A major advantage of this process is that air can be used as the oxidizing gas without causing the resulting gaseous product to be diluted with nitrogen.

It would be advantageous to be able to use this coal gasification process as a means of disposing of coke produced by processing petroleum residuum, tar sand bitumen, shale oil, coal oil or other heavy hydrocarbons, but the reactivity of coke is low. The literature has suggested that alkali metal salts, especially those of potassium and sodium, can significantly improve the reactivity of coke, but, when these salts are used with sand in the above process, these salts tend to make the heat-transfer material agglomerate at high temperature.

SUMMARY OF THE INVENTION

The present invention overcomes the deficiencies of the prior art by using potassium nitrate as a catalyst and sintered bauxite as the heat-transfer material.

Preferably, the carbonaceous material contains from 2 percent to 5 percent potassium nitrate. More preferably, the carbonaceous material is petroleum coke mixed with about 5 percent potassium nitrate.

Preferably, a solid sintered bauxite is introduced into an upper portion of a vertically elongated reaction vessel having a means for substantially impeding vertical backmixing of vertically moving solids in the vessel. A petroleum coke mixed with about 5 percent potassium nitrate is introduced into a lower portion of the vessel. The physical characteristics of the sintered bauxite and the petroleum coke differ such that a superficial velocity of a fluid flowing upwardly through the vessel is greater than the minimum fluidizing velocity of the sintered bauxite and the terminal velocity of the petroleum coke, but is less than the terminal velocity of the sintered bauxite.

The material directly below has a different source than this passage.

Crystal; Symmetry; System; Functional; Maximum host-atom displacement [Å]
Gd2Cl3; C2/m; neutral Gd_i center, 30 atoms/cell; GGA-PBEsol; 0.452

In this embodiment, steam is passed upwardly through the vessel at a rate sufficient to fluidize the sintered bauxite and entrain the petroleum coke to maintain substantially countercurrent vertical flow of the sintered bauxite and petroleum coke in the vessel without substantial top-to-bottom backmixing of the sintered bauxite and the petroleum coke in the vessel. The sintered bauxite substantially flows downwardly in a fluidized state through the vessel and the petroleum coke substantially flows upwardly in an entrained state through the vessel. The steam reacts with the petroleum coke to form a hot char and a gaseous product, wherein the heat necessary for the reaction is supplied by the sintered bauxite.

The sintered bauxite is then removed from a lower end of the vessel at a temperature substantially lower than the temperature at which the sintered bauxite was introduced into the vessel, and at least a portion of the sintered bauxite is introduced into an upper portion of a vertically elongated combustion zone having means for substantially impeding vertical backmixing of vertically moving solids substantially throughout the combustion zone. The hot char and the gaseous product are removed from an upper end of the vessel, the hot char is separated from the gaseous product, and at least a portion of the hot char is introduced into a lower portion of the combustion zone. Then the sintered bauxite is heated to an elevated temperature in the combustion zone by contacting the sintered bauxite with the hot char while maintaining substantially countercurrent plug flow of the sintered bauxite and the hot char by passing air upwardly through the combustion zone at a rate sufficient to fluidize the sintered bauxite and entrain the hot char. The sintered bauxite substantially flows downwardly through the combustion zone in a fluidized state and is heated to an elevated temperature while the hot char substantially flows upwardly through the combustion zone in an entrained state and is combusted. Then at least a portion of the sintered bauxite is then recycled to the reaction vessel.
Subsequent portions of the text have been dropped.